Please list every board and committee whose number of meetings is given in the text on Granite State's board meetings and directors' compensation, along with that number.

*EXCERPT:*
◆ ◆ ◆ ◆ ◆

The Executive Committee met 6 times during 1998, the Audit Committee met 2
times and the Personnel Committee met 2 times. The Executive Committee is
vested with the authority of the Granite State Board in most matters
between meetings of the Granite State Board. The Audit Committee reviews
audit procedures and internal controls at the Company and the report and
performance of the Company's independent auditors. The Personnel Committee
determines compensation for the officers and other employees of the
Company, as well as reviewing the employee benefit plans of the Company.
The Company's Board of Directors met 5 times, and Granite Bank's Board of
Directors met 13 times in 1998. All directors were present for at least 75%
of the meetings of the Board and the Committees of which they were a
member.
Directors' Compensation
Directors' Fees. The directors of Granite State are paid $700 for
each Board of Directors meeting attended and $150 for each committee
meeting attended. The directors of Granite State who are also directors of
Granite Bank, are paid $700 for attendance at board meetings and $150 for
each committee meeting attended of the subsidiary. Additionally, the
Chairman of the Executive Committee of the Board of Directors of the Bank
is also paid a $1,500 annual retainer. The directors may elect to defer
their compensation. Additionally, in the first quarter of each year
Directors are given the opportunity to receive eighty percent of their
estimated fees for attendance at Board meetings during the upcoming year,
as a retainer payment, which amount is utilized for the purpose of
purchasing shares of Company Common Stock in the open market for the
benefit of the individual Directors. During 1998, directors received option
grants under the 1997 Long-Term Incentive Stock Benefit Plan. Director
Bartley was granted options to purchase 9,000 shares of common stock.

◆ ◆ ◆ ◆ ◆

*MATERIAL PROVIDED:*
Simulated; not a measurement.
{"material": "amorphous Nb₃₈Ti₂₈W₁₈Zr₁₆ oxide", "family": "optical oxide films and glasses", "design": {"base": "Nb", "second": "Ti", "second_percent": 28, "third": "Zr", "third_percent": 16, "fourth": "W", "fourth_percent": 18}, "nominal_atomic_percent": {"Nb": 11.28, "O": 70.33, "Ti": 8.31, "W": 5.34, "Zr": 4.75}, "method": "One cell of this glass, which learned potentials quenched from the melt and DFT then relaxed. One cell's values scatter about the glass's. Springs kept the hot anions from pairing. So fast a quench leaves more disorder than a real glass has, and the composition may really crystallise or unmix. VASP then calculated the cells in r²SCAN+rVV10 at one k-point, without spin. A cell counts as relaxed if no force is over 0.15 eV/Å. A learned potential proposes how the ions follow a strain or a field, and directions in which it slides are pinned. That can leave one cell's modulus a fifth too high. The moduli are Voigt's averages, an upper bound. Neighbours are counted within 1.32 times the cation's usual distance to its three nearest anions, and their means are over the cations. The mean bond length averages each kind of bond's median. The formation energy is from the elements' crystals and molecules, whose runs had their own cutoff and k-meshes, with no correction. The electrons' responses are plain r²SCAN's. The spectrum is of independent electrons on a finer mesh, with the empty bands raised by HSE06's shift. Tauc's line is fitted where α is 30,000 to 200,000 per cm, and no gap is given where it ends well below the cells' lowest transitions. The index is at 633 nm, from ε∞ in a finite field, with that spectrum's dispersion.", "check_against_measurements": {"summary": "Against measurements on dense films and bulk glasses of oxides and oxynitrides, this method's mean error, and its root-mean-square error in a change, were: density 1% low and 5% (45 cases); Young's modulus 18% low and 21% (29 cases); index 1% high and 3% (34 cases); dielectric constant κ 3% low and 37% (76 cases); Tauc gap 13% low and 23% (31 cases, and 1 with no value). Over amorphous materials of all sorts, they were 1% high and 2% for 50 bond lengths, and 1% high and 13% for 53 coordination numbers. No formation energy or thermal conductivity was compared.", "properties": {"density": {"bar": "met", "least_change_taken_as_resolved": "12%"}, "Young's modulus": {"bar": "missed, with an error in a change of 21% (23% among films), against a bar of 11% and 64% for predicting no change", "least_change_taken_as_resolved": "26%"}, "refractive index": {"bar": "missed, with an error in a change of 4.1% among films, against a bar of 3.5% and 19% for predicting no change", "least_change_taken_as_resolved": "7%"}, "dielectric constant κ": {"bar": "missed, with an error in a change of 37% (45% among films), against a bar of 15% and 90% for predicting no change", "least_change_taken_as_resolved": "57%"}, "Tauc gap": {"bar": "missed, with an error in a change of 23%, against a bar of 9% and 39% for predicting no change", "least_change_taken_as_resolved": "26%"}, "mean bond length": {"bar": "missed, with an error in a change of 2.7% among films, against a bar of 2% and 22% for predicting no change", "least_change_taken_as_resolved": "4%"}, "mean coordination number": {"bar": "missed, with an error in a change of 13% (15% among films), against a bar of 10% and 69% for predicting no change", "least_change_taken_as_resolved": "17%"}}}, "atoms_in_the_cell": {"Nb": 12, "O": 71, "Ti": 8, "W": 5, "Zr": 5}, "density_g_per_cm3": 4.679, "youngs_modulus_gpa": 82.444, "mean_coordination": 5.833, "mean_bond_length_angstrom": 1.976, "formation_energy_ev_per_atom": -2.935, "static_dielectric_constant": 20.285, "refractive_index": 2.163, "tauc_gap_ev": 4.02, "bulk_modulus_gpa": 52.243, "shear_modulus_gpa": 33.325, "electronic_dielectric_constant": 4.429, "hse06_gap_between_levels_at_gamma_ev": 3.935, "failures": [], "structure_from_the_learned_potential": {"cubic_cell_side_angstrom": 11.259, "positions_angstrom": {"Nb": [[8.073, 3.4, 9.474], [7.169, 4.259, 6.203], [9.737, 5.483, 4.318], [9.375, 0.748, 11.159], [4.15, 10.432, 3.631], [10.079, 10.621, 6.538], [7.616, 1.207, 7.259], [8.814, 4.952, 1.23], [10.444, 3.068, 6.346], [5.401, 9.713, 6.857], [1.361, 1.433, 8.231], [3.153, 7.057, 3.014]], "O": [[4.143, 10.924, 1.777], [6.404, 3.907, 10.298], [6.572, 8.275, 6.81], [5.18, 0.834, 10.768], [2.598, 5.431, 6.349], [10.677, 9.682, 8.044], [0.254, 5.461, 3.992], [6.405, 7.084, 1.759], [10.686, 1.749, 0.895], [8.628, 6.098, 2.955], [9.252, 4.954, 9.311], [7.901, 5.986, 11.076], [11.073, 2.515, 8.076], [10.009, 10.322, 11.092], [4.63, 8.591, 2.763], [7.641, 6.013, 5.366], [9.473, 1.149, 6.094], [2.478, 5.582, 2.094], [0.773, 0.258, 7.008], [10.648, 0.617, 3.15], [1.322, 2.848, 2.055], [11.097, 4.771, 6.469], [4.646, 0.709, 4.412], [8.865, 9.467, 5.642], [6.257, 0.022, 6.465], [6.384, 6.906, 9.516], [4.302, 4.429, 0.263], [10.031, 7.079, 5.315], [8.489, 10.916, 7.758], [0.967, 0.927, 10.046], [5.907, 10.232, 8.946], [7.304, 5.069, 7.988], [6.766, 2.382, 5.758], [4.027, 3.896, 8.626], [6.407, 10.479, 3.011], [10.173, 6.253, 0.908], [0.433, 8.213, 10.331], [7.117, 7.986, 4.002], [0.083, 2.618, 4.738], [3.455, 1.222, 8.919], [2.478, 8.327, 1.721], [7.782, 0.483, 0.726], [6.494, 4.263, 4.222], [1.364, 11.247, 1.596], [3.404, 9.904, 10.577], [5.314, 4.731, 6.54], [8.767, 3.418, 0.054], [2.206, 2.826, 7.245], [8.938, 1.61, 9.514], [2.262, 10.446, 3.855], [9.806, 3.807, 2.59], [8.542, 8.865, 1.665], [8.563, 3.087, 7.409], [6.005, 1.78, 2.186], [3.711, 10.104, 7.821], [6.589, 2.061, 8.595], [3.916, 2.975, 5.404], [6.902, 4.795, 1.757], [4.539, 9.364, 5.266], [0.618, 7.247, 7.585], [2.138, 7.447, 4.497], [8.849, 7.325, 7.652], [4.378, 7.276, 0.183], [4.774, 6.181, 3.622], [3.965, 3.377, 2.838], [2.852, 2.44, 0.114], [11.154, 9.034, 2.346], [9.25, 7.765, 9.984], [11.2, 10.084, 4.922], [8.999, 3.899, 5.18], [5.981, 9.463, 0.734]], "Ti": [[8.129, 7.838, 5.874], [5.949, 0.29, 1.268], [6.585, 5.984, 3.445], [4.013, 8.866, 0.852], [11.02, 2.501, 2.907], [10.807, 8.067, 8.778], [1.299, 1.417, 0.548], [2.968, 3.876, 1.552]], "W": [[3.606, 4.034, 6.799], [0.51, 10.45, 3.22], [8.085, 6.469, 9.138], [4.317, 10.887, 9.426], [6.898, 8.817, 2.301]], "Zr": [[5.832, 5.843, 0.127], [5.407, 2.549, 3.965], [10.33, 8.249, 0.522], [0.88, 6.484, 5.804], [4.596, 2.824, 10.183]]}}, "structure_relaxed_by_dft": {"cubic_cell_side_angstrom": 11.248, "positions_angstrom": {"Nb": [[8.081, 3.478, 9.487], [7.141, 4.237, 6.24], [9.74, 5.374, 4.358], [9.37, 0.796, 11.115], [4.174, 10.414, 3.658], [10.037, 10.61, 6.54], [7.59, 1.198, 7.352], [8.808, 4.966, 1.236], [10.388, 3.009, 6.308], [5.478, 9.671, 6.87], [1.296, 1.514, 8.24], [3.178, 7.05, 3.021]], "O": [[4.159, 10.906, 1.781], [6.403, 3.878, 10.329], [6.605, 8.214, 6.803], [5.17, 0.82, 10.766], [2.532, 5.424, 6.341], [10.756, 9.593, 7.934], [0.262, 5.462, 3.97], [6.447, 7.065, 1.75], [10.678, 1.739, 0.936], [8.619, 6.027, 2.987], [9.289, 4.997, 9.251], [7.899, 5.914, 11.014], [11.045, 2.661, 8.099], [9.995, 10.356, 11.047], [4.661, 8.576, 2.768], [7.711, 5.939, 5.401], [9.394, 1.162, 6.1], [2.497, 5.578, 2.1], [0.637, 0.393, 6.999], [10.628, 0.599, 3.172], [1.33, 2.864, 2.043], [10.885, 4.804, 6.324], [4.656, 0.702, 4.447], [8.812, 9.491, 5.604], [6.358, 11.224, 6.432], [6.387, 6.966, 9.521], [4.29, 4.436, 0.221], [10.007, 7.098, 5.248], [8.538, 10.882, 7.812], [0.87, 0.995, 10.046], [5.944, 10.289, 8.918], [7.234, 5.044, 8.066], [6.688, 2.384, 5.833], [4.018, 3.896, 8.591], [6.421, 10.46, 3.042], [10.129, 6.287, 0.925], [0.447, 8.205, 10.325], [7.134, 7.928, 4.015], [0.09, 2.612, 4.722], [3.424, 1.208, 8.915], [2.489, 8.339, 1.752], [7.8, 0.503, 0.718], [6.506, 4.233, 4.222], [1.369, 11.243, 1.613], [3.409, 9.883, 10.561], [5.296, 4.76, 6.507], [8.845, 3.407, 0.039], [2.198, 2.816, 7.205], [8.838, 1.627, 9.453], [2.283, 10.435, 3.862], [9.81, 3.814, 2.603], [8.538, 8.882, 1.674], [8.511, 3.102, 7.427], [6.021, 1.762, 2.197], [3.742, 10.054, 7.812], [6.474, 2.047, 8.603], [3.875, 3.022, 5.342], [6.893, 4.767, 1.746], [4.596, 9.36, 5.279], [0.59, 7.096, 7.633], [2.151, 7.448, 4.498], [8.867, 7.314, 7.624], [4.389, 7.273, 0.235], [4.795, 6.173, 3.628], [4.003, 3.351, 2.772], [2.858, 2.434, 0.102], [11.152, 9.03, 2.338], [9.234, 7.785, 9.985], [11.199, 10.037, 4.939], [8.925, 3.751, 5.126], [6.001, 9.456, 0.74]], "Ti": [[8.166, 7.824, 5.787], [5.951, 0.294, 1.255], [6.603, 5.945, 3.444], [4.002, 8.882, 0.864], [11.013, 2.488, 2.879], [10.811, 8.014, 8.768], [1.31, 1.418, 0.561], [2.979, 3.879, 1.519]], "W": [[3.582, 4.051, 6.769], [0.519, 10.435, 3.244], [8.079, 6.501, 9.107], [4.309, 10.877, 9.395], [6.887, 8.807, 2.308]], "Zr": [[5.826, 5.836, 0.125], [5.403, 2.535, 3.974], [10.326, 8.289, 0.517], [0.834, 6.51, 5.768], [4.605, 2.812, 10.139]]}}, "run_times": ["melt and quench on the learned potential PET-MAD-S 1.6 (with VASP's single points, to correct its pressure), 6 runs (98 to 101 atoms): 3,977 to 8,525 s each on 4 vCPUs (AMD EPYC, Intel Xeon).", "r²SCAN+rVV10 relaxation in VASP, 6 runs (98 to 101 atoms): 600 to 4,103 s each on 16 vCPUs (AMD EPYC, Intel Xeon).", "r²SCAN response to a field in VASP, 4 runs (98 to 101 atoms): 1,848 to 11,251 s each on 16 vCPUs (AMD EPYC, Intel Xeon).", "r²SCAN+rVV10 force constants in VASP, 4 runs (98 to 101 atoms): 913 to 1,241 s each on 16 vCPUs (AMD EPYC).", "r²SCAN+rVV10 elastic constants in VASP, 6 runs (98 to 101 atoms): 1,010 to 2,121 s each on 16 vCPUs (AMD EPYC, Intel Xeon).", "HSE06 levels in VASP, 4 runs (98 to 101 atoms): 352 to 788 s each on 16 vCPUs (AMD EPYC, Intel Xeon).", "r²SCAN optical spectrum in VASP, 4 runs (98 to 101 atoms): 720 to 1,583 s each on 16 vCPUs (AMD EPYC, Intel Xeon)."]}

◆ ◆ ◆ ◆ ◆

*FINISHED TASK:*
- Executive Committee: 6
- Audit Committee: 2
- Personnel Committee: 2
- The Company's Board of Directors: 5
- Granite Bank's Board of Directors: 13